The Riddler from Batman asking a question

This is a very quick and ever expanding list of questions to ask new clients.

I won’t waste too much time explaining why each question is useful, as I assume if you need questions for clients you already know enough about SEO to understand them. In no particular order:


  1. Have you done any SEO before?
  2. It’s important to know how much work has been done on the site, whether there is anything that might have been a little on the dark side, or even whether the site has a very strong back link profile and simply requires some consolidation.

  3. Who is the target market?
  4. Understanding the target market can be useful for deciding the tone of language used in titles, descriptions and content, as well as figuring out which social media channels will be worth while.

  5. What do you sell and what is the sales process?
  6. Obviously understanding the product is important, but sometimes it isn’t obvious. Identifying how a client makes money from their website has an impact on conversion tracking, or even optimisation of descriptions.

  7. What action do you want users to take as a result of visiting the site?
  8. Again, this is something that people often overlook. Usually by the time a client has got to an SEO they have made their figured it out, however understanding this may help you shape their conversion funnel and set up proper tracking.

  9. What is your Unique Selling Point?
  10. This can help you write better titles, descriptions and content. It can also help you find news worth topics to promote them. If they have something that makes them different or unusual, it’s also likely something you can leverage for links and PR.

  11. Who are your major competitors?
  12. Often a client will look at the situation differently to you. Whilst you might consider the top three results for the chosen keyword term, the client might think his next door neighbour is. It’s worth finding some wins for the client that will make them happy, and taking their opinion on this is the best way to do that.

  13. Are your team able to make changes to the site?
  14. Do they have time in the budget, who will be responsible for what and when will this all get actioned by?
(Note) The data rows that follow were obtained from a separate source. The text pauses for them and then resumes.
First-principles data

crystal & space group & system & theory & remark & longitudinal sound velocity v$_l$ (polycrystalline) [km s⁻¹] & S-wave velocity of the polycrystalline material [km s⁻¹] & Debye temperature from elastic constants [K] & measured \\
\hline
L12 Au$_3$Ag & - & - & EAM (force field) & - & 3.395 & 1.366 & 179.8 & - \\
gallium antimonide & - & keeping the AlSb lattice & PET-MAD-S 1.6+D3(BJ) (machine-learned potential) & - & 3.904 & 2.280 & 244.8 & unstrained GaSb (F-43m): longitudinal speed of sound 4.26 km/s (298 K), transverse speed of sound 2.52 km/s; unstrained GaSb (cubic, F-43m): Debye temperature 269 K (300 K) \\
copper & - & - & PET-OMat-S (machine-learned potential) & - & 4.847 & 2.337 & 343.7 & longitudinal speed of sound 4.76 km/s (293 K, ultrasonic), transverse speed of sound 2.25 km/s (torsion wave in bar), Debye temperature 315 K (fcc, 298 K) \\
BaPtBi & No. 198 & - & PET-OMat-S (machine-learned potential) & - & 2.590 & 1.062 & 111.3 & - \\
SnSe & Fm-3m & on the lattice of PbSe & PBE & - & 3.525 & 2.142 & 226.6 & unstrained SnSe (Pnma): transverse speed of sound 1250 m/s (ultrasonic pulse echo); unstrained SnSe (orthorhombic distorted rock salt, Pnma): Debye temperature 188 K (300 K); unstrained SnSe (α, Pnma): longitudinal speed of sound 2717 m/s, or 2.717 km/s \\
cubic barium zirconate & - & at a pressure of 4 GPa & MACE-MPA-0 (machine-learned potential) & - & 6.897 & 3.872 & 519.7 & BaZrO3 (Pm-3m) at ambient pressure: Debye temperature 544 K (from elastic constants, ultrasonic pulse echo) \\
wurtzite SiGe & No. 186 & - & PBE & - & 6.245 & 3.811 & 446.5 & - \\
HgAg$_3$ & No. 221 & keeping the HgTi$_3$ lattice & PET-OMAD-S (machine-learned potential) & - & 3.703 & 1.752 & 228.6 & - \\
InFeO$_3$ & No. 221 & - & SevenNet-0 (machine-learned potential) & - & 5.241 & 2.453 & 365.4 & - \\
L12 NbCo$_3$ & No. 221 & - & CHGNet 0.3.0 (machine-learned potential) & - & 5.647 & 2.583 & 376.7 & - \\
isoferroplatinum (Pt$_3$Fe) & - & - & EAM (force field) & not the ground state & 4.456 & 2.025 & 282.6 & - \\
AuInAl & No. 216 & - & SevenNet-l3i5 (machine-learned potential) & - & 3.340 & 1.071 & 129.9 & - \\
PdRh$_2$O$_4$ & No. 227 & - & MACE-MPA-0 (machine-learned potential) & - & 5.007 & 1.385 & 204.6 & - \\
L12 Ni$_3$Pt & - & - & EAM (force field) & - & 4.757 & 2.283 & 339.0 & - \\
galena (PbS) & Fm-3m & - & RPBE & - & 3.467 & 1.998 & 217.6 & longitudinal speed of sound 3.649 km/s (295 K, Voigt-Reuss-Hill average of measured elastic constants), transverse speed of sound 1910 m/s, or 1.91 km/s (NaCl type), Debye temperature 229 K (rock salt, 300 K) \\
zirconium dialuminide & No. 227 & - & PBE & doubtful: differences from other cells or methods may come from unequal k-meshes, smearings or other settings & 7.222 & 4.499 & 565.8 & - \\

Computed values

crystal & space group & method & bulk modulus B_0 [GPa] \\
\hline
CsSiB3O7 & Pna21 & DFT-r2SCAN & 31 \\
With DFT (r2SCAN), we obtain for MgIn [R-3m] a ΔH$_{f}$ of -0.12 eV per atom.
With DFT (r2SCAN), we obtain for Sr$_{4}$Ag$_{2}$Zn [No. 166] a ΔH$_{f}$ of -0.16 eV per atom.
Calculations on ErSi2 [Cmcm] with DFT (r2SCAN) yield a ΔH$_{f}$ of -0.52 eV per atom.
With r2SCAN+rVV10, we obtain for CsPa$_{2}$Cl$_{8}$ [No. 2] a ΔH$_{f}$ of -2.29 eV per atom.
Calculations on Ca$_{4}$GeSi [No. 166] with DFT (r2SCAN) yield a ΔH$_{f}$ of -0.64 eV per atom.
With DFT (r2SCAN), we obtain for RbEu4F10 [I4/mmm] a ΔH$_{f}$ of -4.02 eV per atom.
With DFT (r2SCAN), we obtain for Zr$_{2}$TaRu$_{5}$B$_{2}$ [No. 127] a ΔH$_{f}$ of -0.72 eV per atom.
With DFT (r2SCAN), we obtain for Tl$_{3}$BiNp$_{2}$O$_{9}$ [No. 164] a ΔH$_{f}$ of -2.09 eV per atom.
With DFT (r2SCAN), we obtain for Ba$_{2}$Pt$_{9}$Al$_{16}$ [No. 71] a ΔH$_{f}$ of -0.98 eV per atom.
Calculations on Rb2OsCl5F [I4mm] with r2SCAN+rVV10 yield a ΔH$_{f}$ of -1.68 eV per atom.
With r2SCAN+U+rVV10, we obtain for Cs3CrCl7 [P21/c] a ΔH$_{f}$ of -1.77 eV per atom.
Calculations on Li2SiSe3 [Cmc21] with DFT (r2SCAN) yield a ΔH$_{f}$ of -1.01 eV per atom.
Calculations on SrCuRuO6 [C2] with DFT (r2SCAN) yield a ΔH$_{f}$ of -1.29 eV per atom.
With DFT (r2SCAN), we obtain for Cu$_{2}$NiSe$_{2}$ [No. 72] a ΔH$_{f}$ of -0.15 eV per atom.
With DFT (r2SCAN), we obtain for Co$_{4}$AgGa$_{5}$ [No. 123] a ΔH$_{f}$ of -0.12 eV per atom.
With DFT (r2SCAN), we obtain for V$_{12}$FeCo$_{3}$ [No. 47] a ΔH$_{f}$ of -0.14 eV per atom.
Calculations on La$_{4}$CoGa$_{2}$ [No. 11] with DFT (r2SCAN) yield a ΔH$_{f}$ of -0.36 eV per atom.
With DFT (r2SCAN), we obtain for Ba$_{2}$Ni$_{7}$P$_{4}$ [No. 31] a ΔH$_{f}$ of -0.70 eV per atom.
Calculations on Zr4GaGe [P4/mcc] with DFT (r2SCAN) yield a ΔH$_{f}$ of -0.67 eV per atom.
With DFT (r2SCAN), we obtain for AgCrZrS$_{4}$ [No. 3] a ΔH$_{f}$ of -1.17 eV per atom.
Calculations on Hf$_{2}$Ti$_{3}$TaN$_{6}$ [No. 12] with DFT (r2SCAN) yield a ΔH$_{f}$ of -1.76 eV per atom.
With r2SCAN+rVV10, we obtain for SeO2 [Cc] a ΔH$_{f}$ of -0.69 eV per atom. As measured, SeO2 (P42/mbc) has a formation enthalpy of -225 kJ/mol (298 K).
With r2SCAN+rVV10, we obtain for Na5AsS4Cl2 [Amm2] a ΔH$_{f}$ of -1.29 eV per atom.
Calculations on CaH2At2 [C2/m] with r2SCAN+rVV10 yield a ΔH$_{f}$ of -0.93 eV per atom.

  15. Do you currently do any blogging or content creation / Do you have the ability to do this in house?
  16. How much can I give you to do or will I need to get a writer/artist/designer to do the work for you?

  17. Are you currently using social media?
  18. Is it working effectivley and do you need a plan of action, along with content schedule.

  19. Do you have good business relationships (suppliers, service providers, landlords, customers)?
  20. Are there some good link opportunities we can find with existing relationships?

    • How many staff do you have? Are they speaking at events, alumni?
    • Are there trade shows you attend or more generally in your industry?
    • Any industry publications?
    • Members of clubs – consider sponsorship or other support?


  21. Do you do any Charity work?
  22. Do you organize events, is it news worthy, which charities are you helping, do you have a strong relationship with them, do any other businesses work with you?

Suggestions in the Comments below

Any other questions you can think of. I’m 100% sure I’ve missed some good ones. High quality suggestions will earn a mention.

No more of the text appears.